I've been struggling to get in better shape in preparation for shooting the final bits of my static shock project.
Sadly this whole journey to get a job up here and earn some bread has yielded no fruit. I'll be in negative dollars at the end of it if this apartment doesn't quickly sell off. so if you're in niagara falls and looking for a cheap place, please do me a favor and take my apartment from kenmore development. Reasonable rate, nice comfy living space. You can have her, I'm going to go the nomad road and live life in a camper once I save up for it.
Such a joke. I have to struggle to find a job when I get down to a more black friendly area (this is a sad thing to have to do but I'm facing an uphill battle to get a job up here.) just to pay for an apartment I'm not occupying until they get rid of it. I'd rather take the second deal and cut the rent in half and finish the lease out. But I reason this place is cheap, it'll go fast to somebody... I hope it does.
You think I'm bsing about having a tough time getting a job up in a majority white town? I wish I was too. I'm not stupid. I know that if I apply, they'll choose a white or hispanic or asian over hiring me. Makes life easier for themselves, keeps their business looking more inviting to the public. Where the hell can I get a job? Some place where I won't be seen every day by hundreds of people. Most of the jobs up here are open and out front. I got to find something out of the way and unexposed. That's where they'd prefer to put me. I don't give a damn as long as I get a check, be racist all day, means nothing to me.
Do I want to go back home to my black neighborhood? Kinda... sorta??? That place is my home, I'll always love it, but it's full of its own problems. I don't want to deal with black people and their bullshit constantly, hell no. Getting out of there and hanging up here with white people who live lives like they're in heaven and have no worries, it's been refreshing I must say. Was looking forward to sticking around.
Now I have to go back home and dodge bullets. Deal with black angst and ignorance. Cops roaming the streets waiting to scoop up the daily negro.

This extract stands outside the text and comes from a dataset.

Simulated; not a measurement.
{"formula": "TiTaMo", "space_group": "C2/m", "property": "relaxed structure and formation energy", "method": {"name": "r²SCAN", "program": "dft", "known_error": "On alloys and other crystals with few anions or none in our tests, it missed measured formation enthalpies by 0.05 eV per atom and volumes by 1.5% on average. Its competing phases and elements may have used one too. Put on one zero, their energies agreed within 0.13 meV per atom in nine of ten, but about one magnetic run in fifty ended in another state."}, "notes": ["A learned potential took the relaxation's first steps, and DFT finished it. No distortion of lower symmetry was looked for, except any that an order of spins or orbitals brings, so the crystal may be unstable against one.", "The values with spin–orbit coupling rest on a further run, with no atom moved. All the others leave it out.", "The hull is built from a list of measured and predicted phases of these elements, in the same method. Most of those were relaxed by a learned potential and then loosely by DFT, which in a few left the potential's cell as it was.", "In our tests the cohesive energies of 22 transition metals missed by 0.4 eV per atom on average, and a compound carries its elements' errors in proportion.", "The states at the Fermi level are averaged over about 0.1 eV.", "The formation energy is relative to ω-Ti (lower in r²SCAN than its usual form), bcc Ta and bcc Mo.", "Our list of phases has no other structure of this formula, so none was compared."], "structure": {"cell": {"a": 9.747, "b": 4.486, "c": 5.582, "beta": 124.79}, "sites": [["Ti", "4i", 0.0193, 0, 0.2653], ["Ta", "4i", 0.3258, 0, 0.8976], ["Mo", "4i", 0.3398, 0, 0.4148]], "relaxed_in": "r²SCAN", "before_relaxation": {"source": "a calculated one from the Open Quantum Materials Database", "space_group": "C2/m", "cell": {"a": 9.749, "b": 4.495, "c": 5.586, "beta": 124.71}, "sites": [["Ti", "4i", 0.0179, 0, 0.2645], ["Ta", "4i", 0.3263, 0, 0.8989], ["Mo", "4i", 0.3394, 0, 0.415]]}}, "values": {"formation_energy_eV_per_atom": -0.126, "energy_above_hull_meV_per_atom": 7, "cohesive_energy_eV_per_atom": 6.22, "band_gap_eV": 0.0, "states_at_fermi_level_per_eV_per_atom": 0.91, "unenhanced_sommerfeld_coefficient_mJ_per_K2_per_mol_of_atoms": 2.14, "density_g_per_cm3": 10.76, "volume_Å3_per_atom": 16.7, "magnetic_order": "none", "formation_energy_with_spin_orbit_eV_per_atom": -0.129, "band_gap_with_spin_orbit_eV": 0.0, "states_at_fermi_level_with_spin_orbit_per_eV_per_atom": 0.91, "dimensions_of_bonding": 3, "is_polar": false, "nearest_neighbours_Å": {"Mo–Mo": 2.69, "Ti–Mo": 2.7, "Ta–Mo": 2.73}, "neighbours": {"Ti": "6 Mo (3 at 2.70 to 2.74 and 3 at 3.23 to 3.39 Å), 2 Ti at 2.76 and 2.85 Å and 6 Ta at 2.90 to 3.12 Å", "Ta": "5 Mo (4 at 2.73 to 2.81 and 1 at 3.33 Å), 6 Ti at 2.90 to 3.12 Å and 3 Ta (1 at 2.90 and 2 at 3.23 Å)", "Mo": "3 Mo (1 at 2.69 and 2 at 3.30 Å), 6 Ti (3 at 2.70 to 2.74 and 3 at 3.23 to 3.39 Å) and 5 Ta (4 at 2.73 to 2.81 and 1 at 3.33 Å)"}, "lowest_mixture_of_other_formulas": [{"formula": "TaMo", "space_group": "Pm-3m", "share_of_atoms": 0.667, "formation_energy_eV_per_atom": -0.199, "structure_is_from": "OQMD"}, {"formula": "Ti", "share_of_atoms": 0.333}], "energy_above_that_mixture_meV_per_atom": 7}, "notes_on_the_results": {"notes": ["The relaxed crystal is itself among the listed phases, one from OQMD.", "No lower state came from starting with parallel or opposed spins."]}, "run_times": {"relaxation_and_ground_state": ["The learned potential PET-MAD, first guess at the structure, which DFT may not use (6 atoms): 10 s on 4 vCPUs (Intel Xeon).", "r²SCAN single point, 18 runs: from 7 s (6 atoms, 96 k-points, spin-polarised) to 79 s (6 atoms, 384 k-points, spin-polarised, light settings) on 4 vCPUs, summing to 10 min.", "r²SCAN relaxation (6 atoms, 400 k-points, 7 steps): 18 s on 4 vCPUs (AMD EPYC 9R45).", "r²SCAN single point with band energies (6 atoms, 480 k-points, bands at 578 k-points): 17 s on 4 vCPUs (Intel Xeon 6975P-C).", "r²SCAN single point with density of states (6 atoms, 240 k-points, 1,920-point k-mesh for the density of states): 23 s on 4 vCPUs (Intel Xeon 6975P-C).", "r²SCAN+SOC single point with density of states (6 atoms, 240 k-points, 1,920-point k-mesh for the density of states): 1.9 min on 4 vCPUs (Intel Xeon Platinum 8259CL).", "Together these used 53 vCPU-minutes."]}}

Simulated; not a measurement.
{"formula": "C13H13N", "space_group": "P2_1", "property": "refractive index and optical absorption", "method": {"name": "r²SCAN+rVV10 by independent particles, moved to HSE06's gap, without excitons, local fields, phonons or spin–orbit coupling", "program": "dft", "known_error": "In our tests on three crystals of molecules or rare-gas atoms the refractive index was 6 to 9% too high, partly because their relaxed cells are denser than the measured ones."}, "notes": ["Local fields, which are strong in a molecule or a molecular ion, would lower the index most along its bonds, and can halve the birefringence.", "The onsets rest on HSE06's gap, which is too narrow in such crystals, and leave out excitons, which lower a real edge and so take back much of that error, or reverse it. In our two tests, that gap lay 0.3 and 0.4 eV above the measured edge of absorption.", "Coordinates of k are in the reciprocal axes of the conventional cell.", "The remaining notes are on the crystal's structure and ground state.", "In a crystal of molecules, the gap in r²SCAN+rVV10 was typically 35 to 45% narrower than by G₀W₀ in our tests."], "structure": {"cell": {"a": 8.231, "b": 6.277, "c": 8.955, "beta": 100.76}, "sites": [["C", "2a", 0.0121, 0, 0.3917], ["C", "2a", 0.0377, 0.7738, 0.813], ["C", "2a", 0.0679, 0.3258, 0.7159], ["C", "2a", 0.0935, 0.164, 0.3041], ["C", "2a", 0.1493, 0.621, 0.9126], ["C", "2a", 0.1691, 0.4088, 0.8618], ["C", "2a", 0.2816, 0.2798, 0.9522], ["C", "2a", 0.3378, 0.5681, 0.1346], ["C", "2a", 0.3711, 0.3563, 0.0913], ["C", "2a", 0.421, 0.646, 0.2766], ["C", "2a", 0.4321, 0.812, 0.6744], ["C", "2a", 0.4663, 0.0205, 0.63], ["C", "2a", 0.488, 0.2313, 0.189], ["H", "2a", 0.0156, 0.3834, 0.1147], ["H", "2a", 0.0303, 0.7249, 0.2545], ["H", "2a", 0.0809, 0.5781, 0.554], ["H", "2a", 0.1023, 0.9289, 0.4833], ["H", "2a", 0.1165, 0.8709, 0.7535], ["H", "2a", 0.1454, 0.2219, 0.6605], ["H", "2a", 0.1625, 0.283, 0.38], ["H", "2a", 0.182, 0.0832, 0.2461], ["H", "2a", 0.3017, 0.1169, 0.9187], ["H", "2a", 0.3437, 0.7143, 0.5992], ["H", "2a", 0.3938, 0.807, 0.3087], ["H", "2a", 0.4034, 0.0822, 0.5213], ["H", "2a", 0.4883, 0.5704, 0.8456], ["N", "2a", 0.229, 0.6967, 0.0437]], "relaxed_in": "r²SCAN+rVV10", "starting_structure": "a measured one from the Crystallography Open Database"}, "values": {"refractive_index_at_long_wavelengths": 1.84, "electronic_permittivity": 3.4, "refractive_index_at_589_nm": 1.91, "refractive_index_at_589_nm_by_polarisation": {"at 30° from a": 1.62, "along b": 1.9, "at 41° from c": 2.17}, "birefringence_at_long_wavelengths": 0.462, "birefringence_at_589_nm": 0.547, "abbe_number": 16, "onset_of_direct_absorption_at_1_per_μm_eV": 4.11, "onset_above_band_gap_eV": 0.06, "onset_of_direct_absorption_at_10_per_μm_eV": 4.11, "direct_absorption_at_589_nm_per_μm": 0, "efficiency_of_an_ideal_solar_cell_0.5_μm_thick_by_direct_absorption_percent": 0.0}, "ground_state": {"method": "r²SCAN+rVV10", "program": "dft", "energy_above_hull_meV_per_atom": 121, "magnetic_order": "none"}, "notes_on_the_results": {"notes": ["Every transition is moved up by 0.72 eV, which makes the least direct gap 4.11 eV, as in HSE06. The band gap in HSE06 is 4.05 eV, and without phonons nothing is absorbed between the two.", "The transition across r²SCAN+rVV10's least direct gap, at a point near k = (0.5, 0.4, −0.17), is weak: its Kane energy 2|p|²/m is 0.69 eV, as a mean over polarisations. That is summed over the 2 transitions within about 0.03 eV of the lowest. The first transition at that point whose mean Kane energy is 1 eV or more lies 0.54 eV higher. But absorption is strong just above that gap, so the transition across the least direct gap doesn't describe the edge.", "Up to 11 eV, the mean ε₂, smoothed by 0.1 eV, has peaks of 7.8 at 4.7 eV, 4.8 at 5.3 eV, 1.7 at 7.6 eV and 1.2 at 8.6 eV.", "The remaining notes are on the crystal's structure and ground state.", "Its volume ends 9% smaller than in the measured structure from which it began. The calculation leaves out thermal and zero-point expansion."]}, "run_times": {"this_property": ["HSE06 single point with band energies (54 atoms, 12 k-points, bands at 8 k-points): 37 s on 16 vCPUs (AMD EPYC).", "r²SCAN+rVV10 single point with independent-particle optics (54 atoms, 48 k-points, 24-point k-mesh for the optics, 189 bands, k·p interpolation between the k-points): 39 s on 16 vCPUs (AMD EPYC).", "r²SCAN+rVV10 single point with independent-particle optics (54 atoms, 48 k-points, 1 k-point for the optics, 73 empty bands): 31 s on 16 vCPUs (AMD EPYC).", "Together these used 29 vCPU-minutes."]}}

No I don't want to go back to that...
I will be happy to finish my static shock project, that's about it. I wish this didn't go down like this. I wish I could get unemployment. Gotta see if there's an alternative, something. I have to qualify for some kind of aid after working and then being cut down so fast...
I can't believe unemployment has to have requirements like certain months of work. It's supposed to help you when you are fired, period. It's not about waiting until you get fired after a certain time... who decided this bullshit. Goddamn.... If I didn't have my parents house to go back to what would I do?
Apparently struggle for months in a homeless shelter while I search for a job somewhere.... so retarded.
4 years of bone crushing soul sucking high school for this? Really????????????????